[Exercise goal] A faithful transcription of all lines below is the expected answer.

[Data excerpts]
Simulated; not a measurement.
{"formula": "IrSnAs", "space_group": "P2_1/c", "property": "band gap", "method": {"name": "HSE06, without phonons or spin–orbit coupling, but for the values that name the coupling", "program": "dft", "known_error": "In our tests HSE06 closed several narrow gaps, of up to 0.3 eV, and an optical one of 0.75 eV. A zero can also be false where the real crystal has a lower symmetry."}, "structure": {"cell": {"a": 6.424, "b": 6.31, "c": 6.497, "beta": 112.39}, "sites": [["Ir", "4e", 0.2057, 0.0165, 0.1958], ["Sn", "4e", 0.3577, 0.6334, 0.1212], ["As", "4e", 0.1514, 0.1329, 0.8251]], "relaxed_in": "r²SCAN", "starting_structure": "a calculated one from the Alexandria database"}, "values": {"band_gap_eV": 0.0, "band_gap_with_spin_orbit_eV": 0.0}, "ground_state": {"method": "r²SCAN", "program": "dft", "energy_above_hull_meV_per_atom": 81, "band_gap_eV": 0.0, "band_gap_with_spin_orbit_eV": 0.0, "magnetic_order": "none"}, "notes_on_the_results": {"notes": ["When HSE06 is made self-consistent with spin–orbit coupling, there is still no gap."]}, "run_times": {"this_property": ["HSE06 single point with band energies (12 atoms, 72 k-points, bands at 9 k-points): 33 s on 16 vCPUs (AMD EPYC).", "r²SCAN+SOC single point with band energies (12 atoms, 120 k-points, with a search for the band edges over many further k-points): 36 s on 16 vCPUs (Intel Xeon).", "HSE06+SOC single point with band energies (12 atoms, 72 k-points, bands at 3 k-points): 7.1 min on 32 vCPUs (Intel Xeon).", "Together these used 4.1 vCPU-hours."]}}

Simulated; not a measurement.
{"formula": "BaP10", "space_group": "Cmc2_1", "property": "elastic stiffness", "method": {"name": "r²SCAN, from the stresses under strains of about 1% with the atoms relaxed, at 0 K", "program": "dft", "known_error": "In our tests of r²SCAN on semiconductors and insulators without moments, the bulk modulus was typically 6% from the measured one (167 crystals), and the shear modulus 4%, mostly too high (57)."}, "notes": ["The constants are the independent ones, in Voigt's notation, with x along a and y in the plane of a and b.", "The first three moduli are a polycrystal's, as Hill's means of Reuss's and Voigt's bounds, and they give the sound speeds and the Debye temperature. The hydrostatic bulk modulus is a single crystal's, in the limit of zero pressure. The minimum conductivity is Cahill's estimate of what vibrations alone would carry in the same solid fully disordered, at high temperature, and isn't the crystal's.", "An elastically stable crystal can still have unstable vibrations.", "The remaining notes are on the crystal's structure and ground state.", "The gap in r²SCAN is typically 20 to 30% too narrow, by our tests."], "caution": "Some of these results are doubtful; see the notes after them.", "values": {"bulk_modulus_GPa": 29.9, "shear_modulus_GPa": 21.0, "young_modulus_GPa": 51.0, "poisson_ratio": 0.22, "elastically_stable": true, "elastic_constants_GPa": {"C11": 155, "C12": 9.0, "C13": 8.0, "C22": 40.9, "C23": 9.0, "C33": 57.4, "C44": 15.5, "C55": 22.5, "C66": 9.5}, "density_g_per_cm3": 2.94, "hydrostatic_bulk_modulus_GPa": 25.9, "bulk_modulus_bounds_GPa": [25.9, 33.9], "shear_modulus_bounds_GPa": [17.3, 24.6], "universal_anisotropy_index": 2.4, "bulk_over_shear_modulus": 1.43, "young_moduli_along_x_y_z_GPa": [152, 39.1, 55.2], "linear_compressibilities_along_x_y_z_per_TPa": [4.57, 20.5, 13.6], "longitudinal_sound_speed_km_per_s": 4.44, "transverse_sound_speed_km_per_s": 2.67, "mean_sound_speed_km_per_s": 2.95, "debye_temperature_K": 309, "minimum_lattice_thermal_conductivity_W_per_m_K": 0.67}, "structure": {"cell": {"a": 6.485, "b": 12.864, "c": 12.119}, "sites": [["Ba", "4a", 0, 0.1868, 0], ["P", "4a", 0, 0.0682, 0.4482], ["P", "4a", 0, 0.0907, 0.726], ["P", "4a", 0, 0.1879, 0.5779], ["P", "4a", 0, 0.3901, 0.4005], ["P", "4a", 0, 0.4087, 0.2234], ["P", "4a", 0, 0.4471, 0.9404], ["P", "8b", 0.2453, 0.3746, 0.8409], ["P", "8b", 0.2496, 0.0228, 0.1906]], "relaxed_in": "r²SCAN", "starting_structure": "a calculated one from the Materials Project"}, "ground_state": {"method": "r²SCAN", "program": "dft", "energy_above_hull_meV_per_atom": 0, "magnetic_order": "none"}, "notes_on_the_results": {"notes": ["The crystal is so anisotropic that its polycrystal's shear modulus, and what follows from that, is only a rough guide."]}, "run_times": {"this_property": ["r²SCAN relaxation in a fixed cell for the elastic constants, 7 runs (22 atoms, 48 k-points): from 17 s (3 steps) to 84 s (6 steps) on 16 vCPUs, summing to 4.5 min."]}}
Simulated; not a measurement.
{"formula": "CeRh3B", "space_group": "Pm-3m", "property": "magnetic moments under pressure", "method": {"name": "r²SCAN, from cells of slightly less and more volume with the shape and atoms relaxed, at 0 K", "program": "dft", "known_error": "In our tests of r²SCAN on three strongly magnetic metals, the net moment's fall with pressure was within 12% of the measured one in two of them, but three times too small in YFe₂, and in 29 crystals whose d ln m/d ln V was 1 or more, another meta-GGA found no magnetic order in half, and typically differed by a factor of two in the rest."}, "notes": ["The remaining notes are on the crystal's structure and ground state.", "r²SCAN leaves the 4f electron of trivalent Ce at the Fermi level, which can make an insulator a metal. A partly filled 4f shell has several states in r²SCAN, and a calculation can end in one that is up to 0.1 eV per atom above the lowest."], "caution": "Some of these results are doubtful; see the notes after them.", "values": {"log_moment_slope_with_log_volume": 6.52, "hydrostatic_bulk_modulus_GPa": 195}, "structure": {"cell": {"a": 4.208}, "sites": [["Ce", "1a", 0, 0, 0], ["Rh", "3c", 0, 0.5, 0.5], ["B", "1b", 0.5, 0.5, 0.5]], "relaxed_in": "r²SCAN", "starting_structure": "a measured one from the Crystallography Open Database"}, "ground_state": {"method": "r²SCAN", "program": "dft", "energy_above_hull_meV_per_atom": 0, "magnetic_order": "ferromagnetic", "kind_of_order_is_decided_in_this_method": false}, "notes_on_the_results": {"notes": ["With 2% less and more volume (steps of 0.02 in ln V), and the shape and atoms relaxed, in the same magnetic order, the pressure changes by +4.08 and −3.71 GPa, which is a bulk modulus of 195 GPa.", "The integral of the spin density's size, which is 0.10 μB per atom, changes by −12.10% when squeezed and by +13.97% when stretched, so d ln m/d ln V is 6.52. The net moment changes by −0.011 and +0.011 μB per formula unit.", "Its elastic constants didn't settle whether the structure is mechanically stable, and these results are for it with its symmetry kept.", "The remaining notes are on the crystal's structure and ground state.", "The magnetic order is undecided, since the lowest states are too close to rank with confidence. DFT often gives a metal weak moments that the real one lacks, so this one's may not be real."]}, "run_times": {"this_property": ["r²SCAN relaxation in a fixed cell, 3 runs (5 atoms, 1,372 k-points, spin-polarised, 1 step): 15 to 19 s each on 16 vCPUs (AMD EPYC), summing to 51 s."]}}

[Written solution]
Simulated; not a measurement.
{"formula": "IrSnAs", "space_group": "P2_1/c", "property": "band gap", "method": {"name": "HSE06, without phonons or spin–orbit coupling, but for the values that name the coupling", "program": "dft", "known_error": "In our tests HSE06 closed several narrow gaps, of up to 0.3 eV, and an optical one of 0.75 eV. A zero can also be false where the real crystal has a lower symmetry."}, "structure": {"cell": {"a": 6.424, "b": 6.31, "c": 6.497, "beta": 112.39}, "sites": [["Ir", "4e", 0.2057, 0.0165, 0.1958], ["Sn", "4e", 0.3577, 0.6334, 0.1212], ["As", "4e", 0.1514, 0.1329, 0.8251]], "relaxed_in": "r²SCAN", "starting_structure": "a calculated one from the Alexandria database"}, "values": {"band_gap_eV": 0.0, "band_gap_with_spin_orbit_eV": 0.0}, "ground_state": {"method": "r²SCAN", "program": "dft", "energy_above_hull_meV_per_atom": 81, "band_gap_eV": 0.0, "band_gap_with_spin_orbit_eV": 0.0, "magnetic_order": "none"}, "notes_on_the_results": {"notes": ["When HSE06 is made self-consistent with spin–orbit coupling, there is still no gap."]}, "run_times": {"this_property": ["HSE06 single point with band energies (12 atoms, 72 k-points, bands at 9 k-points): 33 s on 16 vCPUs (AMD EPYC).", "r²SCAN+SOC single point with band energies (12 atoms, 120 k-points, with a search for the band edges over many further k-points): 36 s on 16 vCPUs (Intel Xeon).", "HSE06+SOC single point with band energies (12 atoms, 72 k-points, bands at 3 k-points): 7.1 min on 32 vCPUs (Intel Xeon).", "Together these used 4.1 vCPU-hours."]}}

Simulated; not a measurement.
{"formula": "BaP10", "space_group": "Cmc2_1", "property": "elastic stiffness", "method": {"name": "r²SCAN, from the stresses under strains of about 1% with the atoms relaxed, at 0 K", "program": "dft", "known_error": "In our tests of r²SCAN on semiconductors and insulators without moments, the bulk modulus was typically 6% from the measured one (167 crystals), and the shear modulus 4%, mostly too high (57)."}, "notes": ["The constants are the independent ones, in Voigt's notation, with x along a and y in the plane of a and b.", "The first three moduli are a polycrystal's, as Hill's means of Reuss's and Voigt's bounds, and they give the sound speeds and the Debye temperature. The hydrostatic bulk modulus is a single crystal's, in the limit of zero pressure. The minimum conductivity is Cahill's estimate of what vibrations alone would carry in the same solid fully disordered, at high temperature, and isn't the crystal's.", "An elastically stable crystal can still have unstable vibrations.", "The remaining notes are on the crystal's structure and ground state.", "The gap in r²SCAN is typically 20 to 30% too narrow, by our tests."], "caution": "Some of these results are doubtful; see the notes after them.", "values": {"bulk_modulus_GPa": 29.9, "shear_modulus_GPa": 21.0, "young_modulus_GPa": 51.0, "poisson_ratio": 0.22, "elastically_stable": true, "elastic_constants_GPa": {"C11": 155, "C12": 9.0, "C13": 8.0, "C22": 40.9, "C23": 9.0, "C33": 57.4, "C44": 15.5, "C55": 22.5, "C66": 9.5}, "density_g_per_cm3": 2.94, "hydrostatic_bulk_modulus_GPa": 25.9, "bulk_modulus_bounds_GPa": [25.9, 33.9], "shear_modulus_bounds_GPa": [17.3, 24.6], "universal_anisotropy_index": 2.4, "bulk_over_shear_modulus": 1.43, "young_moduli_along_x_y_z_GPa": [152, 39.1, 55.2], "linear_compressibilities_along_x_y_z_per_TPa": [4.57, 20.5, 13.6], "longitudinal_sound_speed_km_per_s": 4.44, "transverse_sound_speed_km_per_s": 2.67, "mean_sound_speed_km_per_s": 2.95, "debye_temperature_K": 309, "minimum_lattice_thermal_conductivity_W_per_m_K": 0.67}, "structure": {"cell": {"a": 6.485, "b": 12.864, "c": 12.119}, "sites": [["Ba", "4a", 0, 0.1868, 0], ["P", "4a", 0, 0.0682, 0.4482], ["P", "4a", 0, 0.0907, 0.726], ["P", "4a", 0, 0.1879, 0.5779], ["P", "4a", 0, 0.3901, 0.4005], ["P", "4a", 0, 0.4087, 0.2234], ["P", "4a", 0, 0.4471, 0.9404], ["P", "8b", 0.2453, 0.3746, 0.8409], ["P", "8b", 0.2496, 0.0228, 0.1906]], "relaxed_in": "r²SCAN", "starting_structure": "a calculated one from the Materials Project"}, "ground_state": {"method": "r²SCAN", "program": "dft", "energy_above_hull_meV_per_atom": 0, "magnetic_order": "none"}, "notes_on_the_results": {"notes": ["The crystal is so anisotropic that its polycrystal's shear modulus, and what follows from that, is only a rough guide."]}, "run_times": {"this_property": ["r²SCAN relaxation in a fixed cell for the elastic constants, 7 runs (22 atoms, 48 k-points): from 17 s (3 steps) to 84 s (6 steps) on 16 vCPUs, summing to 4.5 min."]}}
Simulated; not a measurement.
{"formula": "CeRh3B", "space_group": "Pm-3m", "property": "magnetic moments under pressure", "method": {"name": "r²SCAN, from cells of slightly less and more volume with the shape and atoms relaxed, at 0 K", "program": "dft", "known_error": "In our tests of r²SCAN on three strongly magnetic metals, the net moment's fall with pressure was within 12% of the measured one in two of them, but three times too small in YFe₂, and in 29 crystals whose d ln m/d ln V was 1 or more, another meta-GGA found no magnetic order in half, and typically differed by a factor of two in the rest."}, "notes": ["The remaining notes are on the crystal's structure and ground state.", "r²SCAN leaves the 4f electron of trivalent Ce at the Fermi level, which can make an insulator a metal. A partly filled 4f shell has several states in r²SCAN, and a calculation can end in one that is up to 0.1 eV per atom above the lowest."], "caution": "Some of these results are doubtful; see the notes after them.", "values": {"log_moment_slope_with_log_volume": 6.52, "hydrostatic_bulk_modulus_GPa": 195}, "structure": {"cell": {"a": 4.208}, "sites": [["Ce", "1a", 0, 0, 0], ["Rh", "3c", 0, 0.5, 0.5], ["B", "1b", 0.5, 0.5, 0.5]], "relaxed_in": "r²SCAN", "starting_structure": "a measured one from the Crystallography Open Database"}, "ground_state": {"method": "r²SCAN", "program": "dft", "energy_above_hull_meV_per_atom": 0, "magnetic_order": "ferromagnetic", "kind_of_order_is_decided_in_this_method": false}, "notes_on_the_results": {"notes": ["With 2% less and more volume (steps of 0.02 in ln V), and the shape and atoms relaxed, in the same magnetic order, the pressure changes by +4.08 and −3.71 GPa, which is a bulk modulus of 195 GPa.", "The integral of the spin density's size, which is 0.10 μB per atom, changes by −12.10% when squeezed and by +13.97% when stretched, so d ln m/d ln V is 6.52. The net moment changes by −0.011 and +0.011 μB per formula unit.", "Its elastic constants didn't settle whether the structure is mechanically stable, and these results are for it with its symmetry kept.", "The remaining notes are on the crystal's structure and ground state.", "The magnetic order is undecided, since the lowest states are too close to rank with confidence. DFT often gives a metal weak moments that the real one lacks, so this one's may not be real."]}, "run_times": {"this_property": ["r²SCAN relaxation in a fixed cell, 3 runs (5 atoms, 1,372 k-points, spin-polarised, 1 step): 15 to 19 s each on 16 vCPUs (AMD EPYC), summing to 51 s."]}}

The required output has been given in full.